With that, I turn to the comments of my hon. Friend the Minister. I have heard them before, as he has heard my remarks before, in an Adjournment debate, but there we are; they are no worse for repetition. I was puzzled then, as I am now, about why he thinks that there is a move from an excusatory model to a justificatory model. As I understand it, both are both. The justification is the provocative conduct and the excusatory aspect is that the person lost their self-control. Both elements are present in the old model and the new model; there is no change.

The Minister is not alone in this view—I think that the Attorney-General shares it—but I have never understood why a gangland killer could plead the defence of fear of serious violence. Such a fear would not, in the view of any sensible jury, qualify as something that caused the defendant to have a justifiable sense of being seriously wronged. The Minister's argument is not tenable once we consider in more detail the extras over and above just the fear of serious violence.
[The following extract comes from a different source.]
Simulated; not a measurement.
{"formula": "SrRh3Si2", "space_group": "P6/mmm", "property": "relaxed structure and formation energy", "method": {"name": "r²SCAN", "program": "dft", "known_error": "On alloys and other crystals with few anions or none in our tests, it missed measured formation enthalpies by 0.05 eV per atom and volumes by 1.5% on average. Its competing phases and elements may have used one too. Put on one zero, their energies agreed within 0.13 meV per atom in nine of ten, but about one magnetic run in fifty ended in another state."}, "notes": ["A learned potential took the relaxation's first steps, and DFT finished it. No distortion of lower symmetry was looked for, except any that an order of spins or orbitals brings, so the crystal may be unstable against one.", "The hull is built from a list of measured and predicted phases of these elements, in the same method. Most of those were relaxed by a learned potential and then loosely by DFT, which in a few left the potential's cell as it was.", "In our tests the cohesive energies of 22 transition metals missed by 0.4 eV per atom on average, and a compound carries its elements' errors in proportion.", "The states at the Fermi level are averaged over about 0.1 eV.", "The formation energy is relative to fcc Sr (ferromagnetic in r²SCAN, unlike the real metal; the moments lower that metal by about 8 meV per Sr atom), fcc Rh and diamond Si."], "structure": {"cell": {"a": 5.71, "c": 3.54}, "sites": [["Sr", "1a", 0, 0, 0], ["Rh", "3g", 0.5, 0, 0.5], ["Si", "2c", "1/3", "2/3", 0]], "relaxed_in": "r²SCAN", "before_relaxation": {"source": "a calculated one from the Alexandria database", "space_group": "P6/mmm", "cell": {"a": 5.731, "c": 3.588}, "sites": [["Sr", "1a", 0, 0, 0], ["Rh", "3g", 0.5, 0, 0.5], ["Si", "2c", "1/3", "2/3", 0]]}}, "values": {"formation_energy_eV_per_atom": -0.93, "energy_above_hull_meV_per_atom": 24, "cohesive_energy_eV_per_atom": 5.51, "band_gap_eV": 0.0, "states_at_fermi_level_per_eV_per_atom": 0.3, "unenhanced_sommerfeld_coefficient_mJ_per_K2_per_mol_of_atoms": 0.7, "density_g_per_cm3": 7.52, "volume_Å3_per_atom": 16.66, "magnetic_order": "none", "dimensions_of_bonding": 3, "is_polar": false, "nearest_neighbours_Å": {"Rh–Si": 2.42, "Sr–Si": 3.3}, "neighbours": {"Sr": "6 Si at 3.30 Å, 12 Rh at 3.36 Å and 2 Sr at 3.54 Å", "Rh": "4 Si at 2.42 Å, 4 Rh at 2.86 Å and 4 Sr at 3.36 Å", "Si": "6 Rh at 2.42 Å, 3 Sr at 3.30 Å and 3 Si at 3.30 Å"}, "lowest_mixture_of_other_formulas": [{"formula": "Sr2Rh12Si7", "space_group": "P-6", "share_of_atoms": 0.389, "formation_energy_eV_per_atom": -0.875, "structure_is_from": "Alexandria"}, {"formula": "Sr4Rh9Si5", "space_group": "R-3m", "share_of_atoms": 0.333, "formation_energy_eV_per_atom": -0.829, "structure_is_by_analogy": true}, {"formula": "SrRh2Si2", "space_group": "I4/mmm", "share_of_atoms": 0.278, "formation_energy_eV_per_atom": -0.983, "structure_is_by_analogy": true}], "energy_above_that_mixture_meV_per_atom": -41}, "notes_on_the_results": {"notes": ["The crystal lies 24 meV per atom above another structure of this formula, one from our own calculations in space group Imma. That structure has a formation energy of −0.954 eV per atom and 16.5 Å³ per atom, and is listed with 12 atoms in its primitive cell. On its own mesh of k-points, that structure's gap is zero in r²SCAN.", "The relaxed crystal is itself among the listed phases, one from Alexandria.", "No lower state came from starting with parallel spins."]}, "run_times": {"relaxation_and_ground_state": ["The learned potential PET-MAD, first guess at the structure, which DFT may not use (6 atoms): 10 s on 4 vCPUs (Intel Xeon).", "r²SCAN single point, 5 runs (6 atoms): from 7 s (112 k-points, spin-polarised) to 13 s (1,134 k-points) on 4 vCPUs (AMD EPYC), summing to 46 s.", "r²SCAN relaxation (6 atoms, 539 k-points, 6 steps): 14 s on 4 vCPUs (AMD EPYC).", "r²SCAN relaxation (6 atoms, 1,134 k-points, 4 steps): 8 s on 16 vCPUs (AMD EPYC).", "r²SCAN single point with band energies (6 atoms, 539 k-points, bands at 204 k-points): 10 s on 4 vCPUs (AMD EPYC).", "Together these used 7.5 vCPU-minutes."]}}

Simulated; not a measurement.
{"formula": "EuLu2Po4", "space_group": "P2/m", "property": "plasma frequency and Fermi velocity", "method": {"name": "r²SCAN+rVV10", "program": "The DFT code and BoltzTraP2 26.3.1", "known_error": "In our tests on 28 metals, its plasma frequencies missed the measured ones by 13% in the median and were mostly too high, most of all in the magnets Fe and FeSn, at 1.7 and 2.6 times the measured."}, "notes": ["BoltzTraP2 interpolated the bands from 1640 irreducible k-points. The sums over the Fermi surface are at 300 K, without spin–orbit coupling. The plasma frequency is Drude's, unscreened. All electrons are taken to have one mean free path λ, which isn't calculated. Correlations that make electrons heavier are left out.", "These are the figures of the magnetic order that is given, and can change much with that order.", "The remaining notes are on the crystal's structure and ground state.", "Nearly all the compounds of Po from which the hull is built are copies of like elements' compounds, so a missing competing phase is likelier than usual.", "r²SCAN puts Eu's filled 4f levels too high, which narrows the gap of a compound of divalent Eu or closes it, and its volume can be 5% too small."], "caution": "Some of these results are doubtful; see the notes after them.", "values": {"plasma_frequency_eV": 0.32, "rms_fermi_velocity_1e5_m_per_s": 1.99, "resistivity_times_mean_free_path_1e-16_ohm_m2": null, "lowest_plasma_frequency_eV": 0.14, "highest_plasma_frequency_eV": 0.39, "resistivity_times_mean_free_path_along_best_axis_1e-16_ohm_m2": 910, "resistivity_times_mean_free_path_along_worst_axis_1e-16_ohm_m2": null, "spin_polarisation_of_current_percent": 100}, "structure": {"cell": {"a": 7.58, "b": 4.433, "c": 7.963, "beta": 107.82}, "sites": [["Eu", "1a", 0, 0, 0], ["Lu", "1f", 0, 0.5, 0.5], ["Lu", "1g", 0.5, 0, 0.5], ["Po", "2m", 0.2497, 0, 0.734], ["Po", "2n", 0.2668, 0.5, 0.262]], "relaxed_in": "r²SCAN+rVV10", "starting_structure": "a guess, made by putting other elements into another crystal's structure, with its cell estimated from like compounds, by learned potentials and a fit to DFT's volumes"}, "ground_state": {"method": "r²SCAN+rVV10", "program": "dft", "energy_above_hull_meV_per_atom": 18, "magnetic_order": "ferromagnetic", "kind_of_order_is_decided_in_this_method": false}, "notes_on_the_results": {"notes": ["The plasma frequency is 0.39 eV along [101], 0.37 along b and 0.14 at 4° from [10−1], with a root mean square of 0.32.", "The resistivity times λ is 910 × 10⁻¹⁶ Ω m² at 3° from [101], 994 along b and 2700 at 6° from [10−1], with a harmonic mean of 1200. A product of over 999 isn't given as a value, since it is only rough, and the k-mesh's noise can make it far too low.", "The mean plasma frequency is 0.32 eV for the majority spin and 0.01 eV for the minority spin, which add in squares. In these sums the two spins have 0.04 and 0.00 states per eV and atom. With one relaxation time, the current's spin polarisation is 100%, in favour of the majority spin.", "A plasma frequency under 0.2 eV may be mostly the k-mesh's noise.", "In this method it has few carriers, whose number rests on a slight overlap of the bands, so these figures are only rough.", "The remaining notes are on the crystal's structure and ground state.", "The magnetic order is undecided, since the lowest states are too close to rank with confidence.", "The ground state's bands, in r²SCAN+rVV10, touch or overlap only slightly, and that functional can close a real gap.", "Spin–orbit coupling takes the ground state's density of states at the Fermi level from 0.05 to 0.10 per eV per atom.", "r²SCAN+rVV10 can choose the wrong magnetic order in a metal."]}, "run_times": {"this_property": ["r²SCAN+rVV10 single point with band energies, 8 runs (7 atoms, 336 k-points, spin-polarised): from 1.8 min (bands at 88 k-points) to 7.1 min (bands at 820 k-points) on 16 vCPUs (Intel Xeon), summing to 30 min.", "BoltzTraP2, band interpolation and Boltzmann transport, 4 runs (7 atoms, 11 bands): from 4 s (234 irreducible k-points) to 12 s (1,640 irreducible k-points) on 4 vCPUs (Intel Xeon), summing to 26 s.", "Together these used 8.0 vCPU-hours."]}}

The model is a good one and it will not significantly change. Of course, persuaded by the ever-persuasive Minister, I shall seek to withdraw the motion, but we

should return to the new clause as quickly as possible, because injustice is being caused. The new clause is a recipe for remedying that, and all we need is another opportunity to peruse it thoroughly and to embody it in legislation. I hope that that can occur, but at this stage I beg to ask leave to withdraw the motion.

Motion and clause, by leave, withdrawn.